#### PROBLEM REQUIREMENTS:
Below are some entries; state how many of their lines contain the word "unstrained", with nothing else in the reply.

#### Dataset entries:
Computed values

InHf4ZnC2 [P-6m2], at the lattice parameters of MgHf4InC2 | HISS | electronic DOS in a window of about ±0.2 eV centered on the Fermi energy: 0.307 states/eV per atom
MgLi2GeSe2S2 [C2] | PBEsol | ΔEf: -0.97 eV/atom
chalcopyrite CGSe [I-42d] | HISS | average volume per atom: 21.8 Å3/atom [experiment: volume 21.76 Å³/atom (293 K, diffraction)]
PdMg2O4 [Cmmm] | PBEsol | lowest optical-branch frequency at the BZ center (negative for an imaginary mode): 164.9 cm-1 | mean electronic dielectric constant ε∞: 4.839 | n_avg (long-wavelength limit, mean over directions): 2.200
CdPd2Y [P63/mmc], under 9 GPa pressure | HSE06 (remark: without LO-TO splitting) | highest phonon wavenumber at q = 0 (without LO–TO splitting): 197 cm-1
Nb2BAs [P63/mmc] | MS-PBEl | ΔEf: -0.73 eV/atom
Zn2Ti6C [P4/mmm] | PBEsol | average volume per atom: 14.7 Å3/atom
LaAuN [P4/nmm] | PBEsol | incompressibility: 126 GPa
ScRbO2 [P63/mmc], under uniaxial strain of -2% in the [1-100] direction | r2SCAN | average volume per atom: 14.4 Å3/atom [experiment: unstrained ScRbO2 (P63/mmc): volume 14.63 Å³/atom (diffraction)]
zinc-blende cadmium monosulfide, under +6.75% shear between [001] and [110] | HSE06 | computed minimum direct energy gap: 1.972 eV [experiment: unstrained CdS (cubic, F-43m): band gap 2.5 eV (298 K)]
Ru2CaBGe2 [P4/mmm] | HISS | electronic DOS in a window of about ±0.2 eV centered on the Fermi energy: 0.253 states/eV per atom
Cu2B2SSe3 [C2] | PBEsol | hole conductivity effective mass (directional harmonic mean): 0.336 m_0 | polycrystalline shear modulus in the Voigt-Reuss-Hill approximation: 55.73 GPa | polycrystalline Young's modulus (Hill): 142.6 GPa | polycrystalline Poisson's ratio ν (Hill average): 0.279 | polycrystalline longitudinal sound velocity: 5.755 km s⁻¹ | polycrystalline transverse sound velocity: 3.186 km s⁻¹
ZrSe2 [P21/m] | PET-OMAD-S (machine-learned potential) | polycrystalline shear modulus in the Voigt-Reuss-Hill approximation: 32.03 GPa | polycrystalline Young's modulus (Hill): 83.19 GPa | polycrystalline Poisson's ratio ν (Hill average): 0.298 | polycrystalline longitudinal sound velocity: 4.249 km s⁻¹ | polycrystalline transverse sound velocity: 2.277 km s⁻¹ | θD from elastic constants: 268.9 K
Zn3Mg2S3Se2 [R3m] | r2SCAN | ΔEf: -1.17 eV/atom
Sc4HgAs4Se [R3m], under uniaxial strain of +1.5% in the [11-20] direction | r2SCAN | average volume per atom: 28.5 Å3/atom
CuCrSi2Te6 [R3] | rVV10 | average volume per atom: 27.6 Å3/atom
BeNaSb [P63/mmc] | DD-r2SCANH | computed energy gap: 1.64 eV
MgHgSn2P4 [I-4], +1.6% uniaxial strain along [001], other dimensions held | LMBJ | computed energy gap: 1.19 eV
NbGa3 [I4/mmm], +1.6% uniaxial strain along [001], other dimensions held | PBEsol+SOC | electronic DOS in a window of about ±0.2 eV centered on the Fermi energy: 0.169 states/eV per atom | avg. Fermi velocity vF: 3.376 10⁵ m/s
α-quartz silicon(IV) oxide | r2SCAN | average volume per atom: 12.7 Å3/atom [experiment: volume 12.55 Å³/atom (diffraction)]
caesium hexachloroniobate(V) [R-3], under 8 GPa pressure | r2SCAN | lowest optical-branch frequency at the BZ center (negative for an imaginary mode): 85.36 cm-1 | mean electronic dielectric constant ε∞: 4.496 | n_avg (long-wavelength limit, mean over directions): 2.120 | double refraction (ne − no): 0.001
Sn2Ni2ScLa [P-3m1], under 2 GPa pressure | HSE06 (remark: without LO-TO splitting) | highest phonon wavenumber at q = 0 (without LO–TO splitting): 240 cm-1
Ti3CN2 [P-3m1] | LDA | average volume per atom: 9.3 Å3/atom
β-gallium sesquioxide [C2/m], +1.5% biaxial strain parallel to (010) | GFN1-xTB (tight binding) | average volume per atom: 11.4 Å3/atom [experiment: unstrained Ga2O3 (C2/m): volume 10.44 Å³/atom (273 K, diffraction)]
MgPb3SnS5 [R3m], -3.6% uniaxial strain along [0001] | r2SCAN | lowest optical-branch frequency at the BZ center (negative for an imaginary mode): 31.01 cm-1
Ni8ReCr [P4/m] | LDA | average volume per atom: 10.5 Å3/atom
Be3ZnSe4 [P-43m], at 10 GPa | PBEsol | lowest optical-branch frequency at the BZ center (negative for an imaginary mode): 91.75 cm-1 | mean electronic dielectric constant ε∞: 6.559 | n_avg (long-wavelength limit, mean over directions): 2.561 | double refraction (ne − no): 0.000
CdHgZn2Te4 [P3m1] | PBEsol (remark: without LO-TO splitting) | highest phonon wavenumber at q = 0 (without LO–TO splitting): 184 cm-1
Ta3Te [Pm-3n] | LDA | lowest optical-branch frequency at the BZ center (negative for an imaginary mode): 91.83 cm-1
Mg2SSe [I-42d] | HSE06 | computed minimum direct energy gap: 3.986 eV
ZnMg7Ge4 [P-43m] | SevenNet-0 (machine-learned potential) | ΔEf: -0.24 eV/atom
CuNiSb2 [P-3m1] | PET-OMAD-S (machine-learned potential) | polycrystalline shear modulus in the Voigt-Reuss-Hill approximation: 40.38 GPa | polycrystalline Young's modulus (Hill): 106.2 GPa | elastic modulus C11: 146.9 GPa | elastic modulus C12: 70.90 GPa | elastic modulus C13: 68.75 GPa | elastic modulus C33: 152.9 GPa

#### EXERCISE ANSWER:
3